Equivalent of numpy.tobytes and numpy.frombuffer in Julia

Hi! As the topic stated, I once built a Python package that uses numpy.tobytes (source) and numpy.frombuffer (source) when caching things with SQLite.

In Julia, I want to do this with BitArrays instead to save even more space, but cannot find suitable methods to do so. We do have Serialization.serialize and JLD2.jl, but they don’t do quite the same thing. The numpy functions work specifically on arrays and allow us to specify the dtype, eliminating the need of serialization headers. The Julia methods doesn’t provide this convenience.

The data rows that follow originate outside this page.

Relaxed structures: GdCo5

In GdCo5, every Gd atom was replaced by Y, La or Er. Each began in the structure of GdCo5, and the atoms and the lattice relaxed within its symmetry.

YCo5 (P6/mmm), spin-polarized, relaxed in PBE (VASP):
{"group": "P6/mmm", "cell": {"a": 4.913, "c": 3.945}, "sites": [["Co", "2c", "1/3", "2/3", 0], ["Co", "3g", 0, 0.5, 0.5], ["Y", "1a", 0, 0, 0]]}

LaCo5 (P6/mmm), spin-polarized, unstable to distortion according to a learned potential, relaxed in PBE (VASP):
{"group": "P6/mmm", "cell": {"a": 5.038, "c": 3.957}, "sites": [["Co", "2c", "1/3", "2/3", 0], ["Co", "3g", 0, 0.5, 0.5], ["La", "1a", 0, 0, 0]]}

Relaxed structures: IrB2

Films of IrB2 with (100) faces were cut to different thicknesses. Each has the bulk's composition, and bare surfaces. The in-plane lattice was held at the bulk's, and all atoms relaxed.

IrB2 (Pmmn), relaxed in TM (VASP):
{"group": "Pmmn", "origin": 2, "cell": {"a": 3.098, "b": 4.517, "c": 4.018}, "sites": [["B", "4e", 0.25, 0.051, 0.6469], ["Ir", "2a", 0.25, 0.25, 0.1605]]}

The (100) surface of IrB2 (Pmmn), 4.7 Å film, relaxed in r2SCAN (VASP):
9
Lattice="4.5296 0 0 0 4.0219 0 0 0 16.1256" pbc="T T F"
B 1.413 2.594 6.542
B 3.116 2.594 6.542
Ir 2.265 0.699 6.66
B 0.888 1.406 8.063
B 3.642 1.406 8.063
Ir 0 3.364 8.063
Ir 2.265 0.699 9.465
B 1.413 2.594 9.583
B 3.116 2.594 9.583

The (100) surface of IrB2 (Pmmn), 4.7 Å film, relaxed in PBEsol (VASP):
9
Lattice="4.5077 0 0 0 4.0105 0 0 0 16.1256" pbc="T T F"
B 1.401 2.585 6.546
B 3.106 2.585 6.546
Ir 2.254 0.681 6.672
B 0.886 1.413 8.063
B 3.622 1.413 8.063
Ir 0 3.369 8.063
Ir 2.254 0.681 9.454
B 1.401 2.585 9.579
B 3.106 2.585 9.579

The (100) surface of IrB2 (Pmmn), 4.7 Å film, relaxed in TM (VASP):
9
Lattice="4.5155 0 0 0 4.0188 0 0 0 16.1256" pbc="T T F"
B 1.406 2.583 6.556
B 3.109 2.583 6.556
Ir 2.258 0.674 6.683
B 0.885 1.432 8.063
B 3.631 1.432 8.063
Ir 0 3.389 8.063
Ir 2.258 0.674 9.442
B 1.406 2.583 9.569
B 3.109 2.583 9.569

The (100) surface of IrB2 (Pmmn), 6.3 Å film, relaxed in r2SCAN (VASP):
12
Lattice="4.5296 0 0 0 4.0219 0 0 0 17.6884" pbc="T T F"
B 1.406 2.473 6.567
B 3.124 2.473 6.567
Ir 2.265 0.581 6.802
Ir 0 3.323 7.89
B 0.894 1.382 8.116
B 3.635 1.382 8.116
B 1.371 2.64 9.572
B 3.159 2.64 9.572
Ir 2.265 0.699 9.798
Ir 0 3.441 10.886
B 0.859 1.548 11.121
B 3.671 1.548 11.121

The (100) surface of IrB2 (Pmmn), 6.3 Å film, relaxed in PBEsol (VASP):
12
Lattice="4.5077 0 0 0 4.0105 0 0 0 17.6884" pbc="T T F"
B 1.394 2.44 6.575
B 3.113 2.44 6.575
Ir 2.254 0.54 6.828
Ir 0 3.312 7.889
B 0.891 1.374 8.134
B 3.616 1.374 8.134
B 1.363 2.637 9.554
B 3.145 2.637 9.554
Ir 2.254 0.699 9.799
Ir 0 3.47 10.86
B 0.86 1.57 11.113
B 3.648 1.57 11.113

The (100) surface of IrB2 (Pmmn), 6.3 Å film, relaxed in TM (VASP):
12
Lattice="4.5155 0 0 0 4.0188 0 0 0 17.6884" pbc="T T F"
B 1.4 2.444 6.594
B 3.116 2.444 6.594
Ir 2.258 0.536 6.848
Ir 0 3.329 7.905
B 0.888 1.389 8.14
B 3.628 1.389 8.14
B 1.37 2.63 9.549
B 3.146 2.63 9.549
Ir 2.258 0.69 9.784
Ir 0 3.483 10.84
B 0.858 1.575 11.094
B 3.658 1.575 11.094

The (100) surface of IrB2 (Pmmn), 7.8 Å film, relaxed in TM (VASP):
15
Lattice="4.5155 0 0 0 4.0188 0 0 0 19.2512" pbc="T T F"
B 1.407 2.52 6.595
B 3.108 2.52 6.595
Ir 2.258 0.6 6.844
Ir 0 3.392 7.88
B 0.873 1.471 8.142
B 3.642 1.471 8.142
Ir 2.258 0.668 9.626
B 1.312 2.688 9.626
B 3.203 2.688 9.626
B 0.873 1.471 11.11
B 3.642 1.471 11.11
Ir 0 3.392 11.372
Ir 2.258 0.6 12.407
B 1.407 2.52 12.657
B 3.108 2.52 12.657

Relaxed crystal structures

Ti16Ni8P12O (Amm2), no spin, relaxed in r2SCAN:
{"group": "Amm2", "cell": {"a": 10.647, "b": 7.024, "c": 12.835}, "sites": [["Ti", "2a", 0, 0, 0.992], ["Ti", "2a", 0, 0, 0.5049], ["Ti", "2b", 0.5, 0, 0.2488], ["Ti", "2b", 0.5, 0, 0.7489], ["Ti", "4d", 0, 0.2664, 0.1719], ["Ti", "4e", 0.5, 0.2499, 0.4219], ["Ti", "4c", 0.1952, 0, 0.1901], ["Ti", "4c", 0.2079, 0, 0.691], ["Ti", "4c", 0.2961, 0, 0.4394], ["Ti", "4c", 0.2941, 0, 0.9419], ["Ni", "8f", 0.1264, 0.2526, 0.3565], ["Ni", "8f", 0.3742, 0.2473, 0.1083], ["P", "2a", 0, 0, 0.3252], ["P", "2a", 0, 0, 0.8044], ["P", "2b", 0.5, 0, 0.0539], ["P", "2b", 0.5, 0, 0.5553], ["P", "8f", 0.175, 0.2576, 0.0384], ["P", "8f", 0.3303, 0.2489, 0.2902], ["O", "2a", 0, 0, 0.1393]]}

Ti4Ni2P3 (Amm2), relaxed in PBEsol:
{"group": "Amm2", "cell": {"a": 3.435, "b": 10.703, "c": 6.274}, "sites": [["Ti", "2a", 0, 0, 0], ["Ti", "2b", 0.5, 0, 0.3427], ["Ti", "4d", 0, 0.2049, 0.381], ["Ni", "4e", 0.5, 0.1268, 0.7153], ["P", "2a", 0, 0, 0.6101], ["P", "4e", 0.5, 0.1695, 0.0822]]}

Relaxed structures: R-3m CdCl2(0001) on P-3m1 SnS2(0001)

1 cell of CdCl2(0001) on 1 of SnS2(0001), with [2-1-10] along [11-20]; the film is strained by −4.6% and −4.6% in the plane and +4.9% along its normal. The learned potential PET-MAD placed the film on the substrate, for up to three pairs of terminations. DFT then relaxed up to 6 Å on each side of the interface, with the rest of the substrate held and the rest of the film rigid, and the same atoms of each slab alone.

The interface (4 Cd, 8 Cl, 8 S and 4 Sn atoms), relaxed in r2SCAN+rVV10:
24
Lattice="3.6639 0 0 -1.832 3.1731 0 0 0 60.48" pbc="T T F"
S 1.834 1.06 7.685
Sn 0.002 0.003 9.149
S 0 2.118 10.613
S 1.832 1.058 13.61
Sn 0 0 15.073
S 0 2.115 16.537
S 1.832 1.058 19.538
Sn 0 0 21.002
S 0 2.115 22.465
S 1.847 1.044 25.465
Sn -1.815 3.16 26.928
S 0.019 2.103 28.389
Cl -1.788 3.152 31.469
Cd 0.044 2.095 32.999
Cl 1.877 1.037 34.524
Cl 0.066 2.084 37.548
Cd 1.898 1.026 39.081
Cl -1.766 3.142 40.612
Cl 1.898 1.026 43.625
Cd -1.766 3.142 45.158
Cl 0.066 2.085 46.689
Cl -1.764 3.135 49.735
Cd 0.067 2.08 51.261
Cl 1.901 1.022 52.795

The strained slab of R-3m CdCl2(0001) alone (4 Cd and 8 Cl atoms), relaxed in r2SCAN+rVV10:
12
Lattice="3.6639 0 0 -1.832 3.1731 0 0 0 34.56" pbc="T T F"
Cl -1.762 3.132 6.609
Cd 0.07 2.075 8.145
Cl 1.901 1.018 9.672
Cl 0.066 2.084 12.704
Cd 1.898 1.026 14.236
Cl -1.766 3.142 15.767
Cl 1.898 1.026 18.781
Cd -1.766 3.142 20.313
Cl 0.066 2.085 21.844
Cl -1.764 3.135 24.891
Cd 0.067 2.08 26.416
Cl 1.901 1.022 27.95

Are there standard library functions or specific packages I missed that could replace the numpy functions? Or would I have to write the functions myself? Thanks!

If you have an ordinary Array of a bitstype, which is analogous to a numpy array, you can use reinterpret:

julia> a = rand(3)
3-element Vector{Float64}:
 0.3520259358052087
 0.3930310871507644
 0.16629023329978043

julia> reinterpret(UInt8, a)
24-element reinterpret(UInt8, ::Vector{Float64}):
 0x80
 0x23
 0x68
 0xca
 0x97
 0x87
 0xd6
 0x3f
 0x4e
 0xed
 0x67
 0xdc
 0x6b
 0x27
 0xd9
 0x3f
 0xa0
 0x58
 0xd5
 0x94
 0xff
 0x48
 0xc5
 0x3f

But you can also just call write(io, array) to write the raw bytes without calling reinterpret, so I’m a little confused about what you are trying to do.

reinterpret won’t do what you want with a BitArray. The raw storage bytes (which are the bits packed into 64-bit chunks are in somebitarray.chunks:

julia> a = BitArray(rand(Bool, 100));

julia> a.chunks
2-element Vector{UInt64}:
 0x2faeb60b28afdceb
 0x00000006a2d7843a

Aside from serialization headers, the Serialization standard library directly writes the bytes of a.chunks.

You can also directly call write(io, somebitarray) and read!(io, somebitarray), since BitArray defines specialized write and read! methods that write/read the raw chunks. That seems more like what you want?

(Note also that you can use an IOBuffer to write/read to/from an array of bytes rather than a file.)

I knew about reinterpret and BitArray.chunks, but I finally figured that probably the actual problem in my case is that Julia doesn’t seem have a bytes type, which is built into Python (is IOBuffer similar to that?). And I don’t like the idea of storing the results as a BigInt either. To make things clearer, what I wanted to do is storing raw bytes from BitVector.chunks without header (which would be too large since the arrays themselves I’m using wouldn’t be large) as SQLite values, and be able to read that back into a BitVector. JLD2.jl could technically replace SQLite, but the gigantic overhead of metadata is unbearable in my case.

The analogue is just Vector{UInt8} (though this is mutable so it is closer to bytearray in Python). (IOBuffer is a wrapper around this that you can read or write with.)

BigInt is totally the wrong type for storing arbitrary byte sequences.

julia> a = BitVector([true, false, true, true, false, true, true, true]);

julia> buf = IOBuffer();

julia> write(buf, a);

julia> bytes = take!(buf)
8-element Vector{UInt8}:
 0xed
 0x00
 0x00
 0x00
 0x00
 0x00
 0x00
 0x00

julia> b = BitVector(undef, 8);

julia> read!(IOBuffer(bytes), b);

julia> b
8-element BitVector:
 1
 0
 1
 1
 0
 1
 1
 1

julia> b == a
true

Thank you! I would look into this and SQLite.jl then.